**Your assignment**
Would you restate all the data that follows, word for word?

**Provided data**

++++++++++

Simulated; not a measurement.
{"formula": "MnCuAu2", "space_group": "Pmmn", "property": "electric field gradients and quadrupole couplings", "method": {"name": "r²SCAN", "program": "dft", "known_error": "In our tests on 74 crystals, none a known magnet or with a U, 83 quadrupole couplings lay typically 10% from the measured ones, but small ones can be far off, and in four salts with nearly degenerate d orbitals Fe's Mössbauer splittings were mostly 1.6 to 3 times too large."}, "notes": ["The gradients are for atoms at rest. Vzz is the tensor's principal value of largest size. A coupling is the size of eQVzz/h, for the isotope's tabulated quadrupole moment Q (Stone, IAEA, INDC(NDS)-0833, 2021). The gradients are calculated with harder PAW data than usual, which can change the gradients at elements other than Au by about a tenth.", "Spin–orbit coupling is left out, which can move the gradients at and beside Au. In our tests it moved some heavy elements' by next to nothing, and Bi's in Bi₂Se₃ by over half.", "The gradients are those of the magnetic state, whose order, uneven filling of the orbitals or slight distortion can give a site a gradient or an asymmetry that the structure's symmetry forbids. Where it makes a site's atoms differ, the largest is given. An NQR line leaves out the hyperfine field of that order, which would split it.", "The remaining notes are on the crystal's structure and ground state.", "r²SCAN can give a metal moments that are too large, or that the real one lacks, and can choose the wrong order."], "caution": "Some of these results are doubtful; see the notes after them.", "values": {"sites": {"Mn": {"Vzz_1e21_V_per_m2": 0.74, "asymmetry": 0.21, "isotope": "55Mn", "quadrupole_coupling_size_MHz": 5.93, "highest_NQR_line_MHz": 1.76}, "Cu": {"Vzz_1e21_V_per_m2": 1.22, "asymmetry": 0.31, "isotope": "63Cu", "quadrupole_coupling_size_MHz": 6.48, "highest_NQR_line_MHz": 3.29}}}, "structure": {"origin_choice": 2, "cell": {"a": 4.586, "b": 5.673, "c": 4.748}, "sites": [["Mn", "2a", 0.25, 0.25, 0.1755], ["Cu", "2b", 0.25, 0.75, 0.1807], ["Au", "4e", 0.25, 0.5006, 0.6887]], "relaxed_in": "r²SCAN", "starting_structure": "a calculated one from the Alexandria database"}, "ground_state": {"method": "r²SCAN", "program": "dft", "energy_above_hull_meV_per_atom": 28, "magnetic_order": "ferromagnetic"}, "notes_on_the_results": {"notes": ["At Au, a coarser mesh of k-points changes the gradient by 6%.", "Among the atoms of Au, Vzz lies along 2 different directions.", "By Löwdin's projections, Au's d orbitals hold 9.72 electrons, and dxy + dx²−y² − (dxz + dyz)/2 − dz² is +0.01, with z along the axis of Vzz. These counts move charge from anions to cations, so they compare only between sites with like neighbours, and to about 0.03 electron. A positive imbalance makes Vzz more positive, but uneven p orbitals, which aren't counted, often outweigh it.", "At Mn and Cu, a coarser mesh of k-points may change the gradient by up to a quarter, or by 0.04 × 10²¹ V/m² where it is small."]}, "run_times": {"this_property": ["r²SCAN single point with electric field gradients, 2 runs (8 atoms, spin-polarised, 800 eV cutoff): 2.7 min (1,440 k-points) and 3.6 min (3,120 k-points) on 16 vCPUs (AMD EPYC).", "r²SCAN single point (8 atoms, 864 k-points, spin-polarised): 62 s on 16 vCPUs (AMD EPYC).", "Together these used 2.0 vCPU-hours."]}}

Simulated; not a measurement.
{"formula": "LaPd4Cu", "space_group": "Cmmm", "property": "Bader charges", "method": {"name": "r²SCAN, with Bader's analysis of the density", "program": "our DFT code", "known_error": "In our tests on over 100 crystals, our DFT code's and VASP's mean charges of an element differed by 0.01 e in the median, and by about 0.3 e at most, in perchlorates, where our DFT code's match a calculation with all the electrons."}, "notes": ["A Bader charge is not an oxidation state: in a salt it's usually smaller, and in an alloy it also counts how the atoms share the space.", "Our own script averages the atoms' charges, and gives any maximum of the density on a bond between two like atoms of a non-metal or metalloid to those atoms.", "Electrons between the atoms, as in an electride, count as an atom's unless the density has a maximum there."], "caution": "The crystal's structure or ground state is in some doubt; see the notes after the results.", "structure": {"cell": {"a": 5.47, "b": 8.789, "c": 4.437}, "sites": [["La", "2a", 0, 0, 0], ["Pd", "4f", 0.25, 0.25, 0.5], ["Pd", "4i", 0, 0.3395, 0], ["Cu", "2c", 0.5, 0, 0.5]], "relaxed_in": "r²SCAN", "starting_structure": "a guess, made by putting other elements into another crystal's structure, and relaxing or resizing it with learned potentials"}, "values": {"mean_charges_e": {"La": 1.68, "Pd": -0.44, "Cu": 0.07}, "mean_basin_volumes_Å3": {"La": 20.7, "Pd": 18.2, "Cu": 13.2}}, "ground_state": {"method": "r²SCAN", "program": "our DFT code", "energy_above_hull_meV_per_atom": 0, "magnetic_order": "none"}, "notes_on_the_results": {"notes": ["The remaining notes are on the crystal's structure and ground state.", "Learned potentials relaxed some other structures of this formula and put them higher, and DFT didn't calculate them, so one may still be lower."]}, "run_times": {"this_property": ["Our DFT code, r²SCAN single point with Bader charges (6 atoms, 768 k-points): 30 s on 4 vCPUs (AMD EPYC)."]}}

++++++++++

**Solution**
Simulated; not a measurement.
{"formula": "MnCuAu2", "space_group": "Pmmn", "property": "electric field gradients and quadrupole couplings", "method": {"name": "r²SCAN", "program": "dft", "known_error": "In our tests on 74 crystals, none a known magnet or with a U, 83 quadrupole couplings lay typically 10% from the measured ones, but small ones can be far off, and in four salts with nearly degenerate d orbitals Fe's Mössbauer splittings were mostly 1.6 to 3 times too large."}, "notes": ["The gradients are for atoms at rest. Vzz is the tensor's principal value of largest size. A coupling is the size of eQVzz/h, for the isotope's tabulated quadrupole moment Q (Stone, IAEA, INDC(NDS)-0833, 2021). The gradients are calculated with harder PAW data than usual, which can change the gradients at elements other than Au by about a tenth.", "Spin–orbit coupling is left out, which can move the gradients at and beside Au. In our tests it moved some heavy elements' by next to nothing, and Bi's in Bi₂Se₃ by over half.", "The gradients are those of the magnetic state, whose order, uneven filling of the orbitals or slight distortion can give a site a gradient or an asymmetry that the structure's symmetry forbids. Where it makes a site's atoms differ, the largest is given. An NQR line leaves out the hyperfine field of that order, which would split it.", "The remaining notes are on the crystal's structure and ground state.", "r²SCAN can give a metal moments that are too large, or that the real one lacks, and can choose the wrong order."], "caution": "Some of these results are doubtful; see the notes after them.", "values": {"sites": {"Mn": {"Vzz_1e21_V_per_m2": 0.74, "asymmetry": 0.21, "isotope": "55Mn", "quadrupole_coupling_size_MHz": 5.93, "highest_NQR_line_MHz": 1.76}, "Cu": {"Vzz_1e21_V_per_m2": 1.22, "asymmetry": 0.31, "isotope": "63Cu", "quadrupole_coupling_size_MHz": 6.48, "highest_NQR_line_MHz": 3.29}}}, "structure": {"origin_choice": 2, "cell": {"a": 4.586, "b": 5.673, "c": 4.748}, "sites": [["Mn", "2a", 0.25, 0.25, 0.1755], ["Cu", "2b", 0.25, 0.75, 0.1807], ["Au", "4e", 0.25, 0.5006, 0.6887]], "relaxed_in": "r²SCAN", "starting_structure": "a calculated one from the Alexandria database"}, "ground_state": {"method": "r²SCAN", "program": "dft", "energy_above_hull_meV_per_atom": 28, "magnetic_order": "ferromagnetic"}, "notes_on_the_results": {"notes": ["At Au, a coarser mesh of k-points changes the gradient by 6%.", "Among the atoms of Au, Vzz lies along 2 different directions.", "By Löwdin's projections, Au's d orbitals hold 9.72 electrons, and dxy + dx²−y² − (dxz + dyz)/2 − dz² is +0.01, with z along the axis of Vzz. These counts move charge from anions to cations, so they compare only between sites with like neighbours, and to about 0.03 electron. A positive imbalance makes Vzz more positive, but uneven p orbitals, which aren't counted, often outweigh it.", "At Mn and Cu, a coarser mesh of k-points may change the gradient by up to a quarter, or by 0.04 × 10²¹ V/m² where it is small."]}, "run_times": {"this_property": ["r²SCAN single point with electric field gradients, 2 runs (8 atoms, spin-polarised, 800 eV cutoff): 2.7 min (1,440 k-points) and 3.6 min (3,120 k-points) on 16 vCPUs (AMD EPYC).", "r²SCAN single point (8 atoms, 864 k-points, spin-polarised): 62 s on 16 vCPUs (AMD EPYC).", "Together these used 2.0 vCPU-hours."]}}

Simulated; not a measurement.
{"formula": "LaPd4Cu", "space_group": "Cmmm", "property": "Bader charges", "method": {"name": "r²SCAN, with Bader's analysis of the density", "program": "our DFT code", "known_error": "In our tests on over 100 crystals, our DFT code's and VASP's mean charges of an element differed by 0.01 e in the median, and by about 0.3 e at most, in perchlorates, where our DFT code's match a calculation with all the electrons."}, "notes": ["A Bader charge is not an oxidation state: in a salt it's usually smaller, and in an alloy it also counts how the atoms share the space.", "Our own script averages the atoms' charges, and gives any maximum of the density on a bond between two like atoms of a non-metal or metalloid to those atoms.", "Electrons between the atoms, as in an electride, count as an atom's unless the density has a maximum there."], "caution": "The crystal's structure or ground state is in some doubt; see the notes after the results.", "structure": {"cell": {"a": 5.47, "b": 8.789, "c": 4.437}, "sites": [["La", "2a", 0, 0, 0], ["Pd", "4f", 0.25, 0.25, 0.5], ["Pd", "4i", 0, 0.3395, 0], ["Cu", "2c", 0.5, 0, 0.5]], "relaxed_in": "r²SCAN", "starting_structure": "a guess, made by putting other elements into another crystal's structure, and relaxing or resizing it with learned potentials"}, "values": {"mean_charges_e": {"La": 1.68, "Pd": -0.44, "Cu": 0.07}, "mean_basin_volumes_Å3": {"La": 20.7, "Pd": 18.2, "Cu": 13.2}}, "ground_state": {"method": "r²SCAN", "program": "our DFT code", "energy_above_hull_meV_per_atom": 0, "magnetic_order": "none"}, "notes_on_the_results": {"notes": ["The remaining notes are on the crystal's structure and ground state.", "Learned potentials relaxed some other structures of this formula and put them higher, and DFT didn't calculate them, so one may still be lower."]}, "run_times": {"this_property": ["Our DFT code, r²SCAN single point with Bader charges (6 atoms, 768 k-points): 30 s on 4 vCPUs (AMD EPYC)."]}}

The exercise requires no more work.